Multi-million investment in centre to develop environmentally-friendly adhesives

The BioGlue Centre is a centre of expertise set to accelerate the development of bio-based alternatives to the fossil-based adhesives used today in the furniture, construction, and packaging industries. The centre is a collaboration between three universities and twelve companies from various industrial sectors.

Approximately a quarter of global adhesive production is used in the manufacturing of furniture, wood-based building materials, and packaging. Until now, transitioning from fossil-based adhesives to bioadhesives has been a challenge due to a lack of fundamental knowledge on how to produce high-performing, eco-friendly adhesives suitable for industry use.

A world-leading research environment in Sweden

A centre of expertise named the BioGlue Centre will now speed up the development of bio-based adhesives.
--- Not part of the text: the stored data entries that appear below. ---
Simulation summary

## the gas-phase dissociative electron attachment e⁻ + VEtCl3 → VEtCl2⁻ (rearranged) + Cl
r2SCAN-D4//ωB97X-D3(BJ) results
remark: not checked against measurements
thermodynamic threshold (T = 0 K): 1.89 eV

## the gas-phase dissociation NiCl2(NCMe)⁻ (in loosely held pieces) → NiCl(NCMe) + Cl⁻, NCMe: acetonitrile
ωB97M-V//ωB97X-D3(BJ) results
remark: not checked against measurements
dissociation energy at 0 K: 1.88 eV

## O interstitial in a TaN(001)-electroded amorphous HfO2 stack with 4.8 extra O atoms per nm² of area, 3.2 Å inside the electrode from interface 1, 8.0×10¹³ per cm²
PBEsol results
remark: one site in one model; includes a wider rearrangement of the stack; only its sign was checked against measurements
change in n-type Schottky barrier height, ΔSBH_n (positive with rising EWF): 0.02 eV

## Na–Te pair (neutral atoms, isolated), lowest electronic state found
scalar-relativistic r2SCAN results
remark: the basis may hold a barely bound electron too tightly
gap from the lowest to the next electron configuration found with the atoms 0.2 Å apart: 0.75 eV
gap from the lowest to the next electron configuration found with the atoms 0.4 Å apart: 0.22 eV

## alpha-gallium oxide, interstitial tantalum atom
DD-RSH-CAM results
remark: this charge state isn't settled
distance between Ta and its nearest neighbor O in the +5 charge state: 1.85 Å
distance between Ta and its nearest neighbor O in the +3 charge state: 1.90 Å
distance between Ta and its nearest neighbor O in the +2 charge state: 2.05 Å

## slab model of the orthorhombic Pbcn HfO2 (111) surface (free-standing, 5 cation layers), indexed on a 4.9 × 5.7 × 5.2 Å cell, with 1 HF taken up on each face per 48 Å² cell
LDA on r2SCAN+rVV10 geometries results
remark: not checked against measurements
γ_surf (mean of both faces, relative to the crystal and free HF at 0 K): 0.66 J/m^2
energy above the monoclinic bulk (space group P21/c), with HF referenced to the free molecule at 0 K: 381.7 meV per cation
parent-crystal ΔE vs. bulk monoclinic (P21/c): 184.9 meV per cation
mean HF uptake energy per molecule, relative to the adsorbate-free film (negative if downhill): -2.752 eV

## gas-phase EI fragmentation pathway SnF2(NH2) + e⁻ → SnF(NH2) + F⁺ + 2e⁻
CCSD(T)//ωB97X-D3(BJ) results
remark: not checked against measurements
thermodynamic threshold (T = 0 K): 20.23 eV

## gaseous NbEtCl4⁻, doublet, anion of: tetrachloro(ethyl)niobium
ωB97X-D3(BJ) results
widest Cl–Nb–Cl angle: 175 degrees

## Si substituting for W at the (211) twin boundary in C11b WSi2, most stable site, one antisite atom per 0.85 nm²
r²SCAN results
minimum Si-Si interatomic distance measured from the antisite atom: 2.32 Å
distance from the Si antisite atom to the nearest W atom: 2.78 Å
Bader charge on the Si antisite atom: 0.04 e
atomic volume of the Si antisite from Voronoi tessellation: 15.4 Å^3

## Mo(NH3)(CO)5 adsorbed on the Mo/N-terminated (001) surface of β-Mo2N
RPBE//rev-vdW-DF2 results
remark: the same calculation in rev-vdW-DF2 missed its lab check
formation energy (reference states: Mo(s), CH4(g), H2O(g), NH3(g), H2(g)): 8.35 eV

## a-SiN:H ([H] = 20 at.%, cell composition Si44N62H26), reaction Si-H + H2O → Si-OH + H2 of one molecule with one Si-H bond, at one 1.49 Å bond picked for a low transition state, with the attacked Si bonded to 1 H and 3 N, and the leaving H to 1 Si, in the product
r2SCAN+rVV10 results
remark: the glass is a bond-switching model
partial charge of the attacked silicon from Bader analysis: 3.13 e
Bader charge of the oxygen from the molecule: -1.48 e

## unmodified WO3(001) in the monoclinic phase, ordered monolayer of the phosphonic acid C8H19O3P (R-PO(OH)2 → RPO3H* + H*, R = octyl, H* on a surface anion), 1.84 molecules per nm², 1 per cell
r2SCAN+rVV10 on rev-vdW-DF2 geometries results
remark: this kind of calculation missed its lab check; such changes were mostly too negative; protons moved, so the layer isn't quite the equation's product
ΔΦ (vacuum level shift, no band bending): -1.27 eV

Linnaeus University, the Swedish University of Agricultural Sciences (SLU), and KTH will expand knowledge in this field, working closely with the industry. The vision is to establish a world-leading research environment in Sweden.

What is bio-based adhesive?

Bio-based adhesive is a type of adhesive made from renewable sources like forestry or agricultural materials. This distinguishes it from traditional adhesive products, which are typically based on fossil fuels.

Bio-based adhesives not only promote sustainability across various industries but also reduce environmental impact as they allow the production of healthier products with lower carbon dioxide emissions to the atmosphere.

"The aim of the BioGlue Centre is to reduce our reliance on fossil-based materials for adhesive production by using renewable materials. This also contributes to the development of healthier products with reduced greenhouse gas emissions", states Reza Hosseinpourpia, associate professor at the Department of Forestry and Wood Technology at Linnaeus University.

Bioadhesive in various products and their environmental impact

KTH will be responsible for understanding raw materials and formula development. SLU is the coordinator for the centre and will provide insights into the interactions between bioadhesives and substrates. Linnaeus University will focus on the application technology of bioadhesives in various products and their environmental impact.

"At Linnaeus University, we will work towards gaining an understanding of how bioadhesives can be used with existing technology across various sectors, which is a critical task. We also need to research the climate impact of products made using bioadhesives", Hosseinpourpia continues.

Multi-million investment supported by Vinnova

The BioGlue Centre is initially set to run for five years, with the possibility of a five-year extension. The total budget for the centre during the first five years is approximately SEK 110 million.

Of this, SEK 36 million is a grant from Sweden's innovation agency, Vinnova. The remainder of the budget is financed by the participating universities and the twelve companies from the industry involved in the project: IKEA, AkzoNobel, Stora Enso, Tetra Pak, Södra, BASF, Lantmännen, IsoTimber, Masonite Beams, Green Furniture Concept, 2D fab, and Swedish Wood.

"All participating companies are working to enhance their sustainability and are therefore keen to accelerate the development of bio-based alternatives", Hosseinpourpia concludes.